Artificial intelligence, metaverse both priorities
Earlier today, after talking extensively about artificial intelligence during his prepared speech given to analysts, Zuckerberg felt the need to set the record straight, and remind people how passionate he’s called the future of social interaction through digital technologies.
“Beyond AI, the other major technology wave that we’re focused on is the metaverse,” said Zuckerberg. “A narrative has developed that we’re somehow moving away from focusing on the metaverse vision. I just want to say upfront that is not accurate.”
If Meta was to pull back from, or table, its metaverse ambitions it would likely be welcome news for many many shareholders. Reality Labs lost $4 billion in the first quarter of this year. It lost nearly $14 billion in 2022. And there’s more to come.
The bleeding will not only continue throughout the year, this year’s losses will top 2022’s, Meta said in a statement. “We continue to expect Reality Labs operating losses to increase year-over-year in 2023,” it said.
Outside of the metaverse, all is well for Meta
Thanks to cost cutting, a drive towards greater efficiency and steady growth Meta’s “Family of Apps” business, which includes Facebook, Instagram, Messenger and WhatsApp, the company beat analysts’ estimates on Wednesday when it reported $28.6 billion in revenue for the fiscal quarter ending in March.
Compare that to Reality Labs generating $339 million in revenue during the three-month period, which was more than half what the division posted a year ago. But Zuckerberg said there has been some good news on the metaverse front, which he said is a “long-term project.”
During the call, Zuckerberg noted some metaverse-adjacent milestones. “More than a billion Meta avatars have been created,” he said. “More than half of Quest daily actives spend more than an hour using their device.”

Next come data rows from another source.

## Cd₂SiS₄ (P2₁/m, no. 11), at 300 K
ML-r²SCAN+rVV10 results
percentage of the inverse lifetime of heat-carrying phonons due to four-phonon collisions: 21

## Sr₁₁Mn₃Al₂N₁₃ (P2₁, no. 4), at 300 K
ML-r2SCAN results
percentage of the inverse lifetime of heat-carrying phonons due to four-phonon collisions: 6

## K₂Co₇AsH₂₁F₈ (P3, no. 143), at 300 K
ML-r2SCAN results
percentage of the inverse lifetime of heat-carrying phonons due to four-phonon collisions: 16

## Er₂Mn₂O₇ (Fd-3m, no. 227), at 300 K
ML-r2SCAN results
percentage of the inverse lifetime of heat-carrying phonons due to four-phonon collisions: 13

## Mg3(BO3)2 (R-3c), at 300 K
ML-r2SCAN results
percentage of the inverse lifetime of heat-carrying phonons due to four-phonon collisions: 13

## CuMoSe₂ (R3m, no. 160), at 300 K
ML-r2SCAN results
percentage of the inverse lifetime of heat-carrying phonons due to four-phonon collisions: 12

## CaMgF4 (I41md), at 300 K
ML-r²SCAN+U results
percentage of the inverse lifetime of heat-carrying phonons due to four-phonon collisions: 15

## BaMg₅P₄ (P-3m1, no. 164), at 300 K
ML-r²SCAN+rVV10 results
percentage of the inverse lifetime of heat-carrying phonons due to four-phonon collisions: 14

## Ba₂SnS₄ (Amm2, no. 38), at 300 K
ML-r²SCAN+rVV10 results
percentage of the inverse lifetime of heat-carrying phonons due to four-phonon collisions: 21

## olivine-type Mn₂SiSe₄, at 300 K
ML-r2SCAN results
percentage of the inverse lifetime of heat-carrying phonons due to four-phonon collisions: 8

## Zn₃MgSe₄ (P-43m, no. 215), at 300 K
ML-r2SCAN results
percentage of the inverse lifetime of heat-carrying phonons due to four-phonon collisions: 15

## Hf₃N₄ (P6₃mc, no. 186), at 300 K
ML-r2SCAN results
percentage of the inverse lifetime of heat-carrying phonons due to four-phonon collisions: 8

## MgBeS₂ (Pmc2₁, no. 26), at 300 K
ML-r2SCAN results
percentage of the inverse lifetime of heat-carrying phonons due to four-phonon collisions: 6

## NiV₃O₈ (P1, no. 1), at 300 K
ML-r²SCAN+U results
percentage of the inverse lifetime of heat-carrying phonons due to four-phonon collisions: 7

## RbSrNbS₄ (P2₁2₁2₁, no. 19), at 300 K
ML-r²SCAN+rVV10 results
percentage of the inverse lifetime of heat-carrying phonons due to four-phonon collisions: 17

## Ag₂ZnSiTeSe₃ (Cm, no. 8), at 300 K
ML-r2SCAN results
percentage of the inverse lifetime of heat-carrying phonons due to four-phonon collisions: 28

The Quest is a line of virtual-reality googles sold by Meta.
Horizon Worlds vs. Roblox
Horizon Worlds, however, has by most measures been an unmitigated disaster. Earlier this year, the Wall Street Journal reported Meta is hoping to attract younger users between the ages of 13 and 17 as the total number of people using the platform barely exceeds 200,000.
Meanwhile, the Roblox platform, also a multiplayer virtual world but one that is popular among younger consumers attracted an average of 65 million daily users in January of this year.
This time last year Zuckerberg promised to deliver a web version of Horizon Worlds by the end of 2022, which would allow users to access the platform as they do Roblox and other metaverse-y platforms like Fortnite and Minecraft.
“We plan to launch a web version of Horizon later this year that will make it easy for people to step into metaverse experiences from a lot more platforms,” he said on a call with analysts last April.
Nearly three months into 2023, Meta has yet to deliver.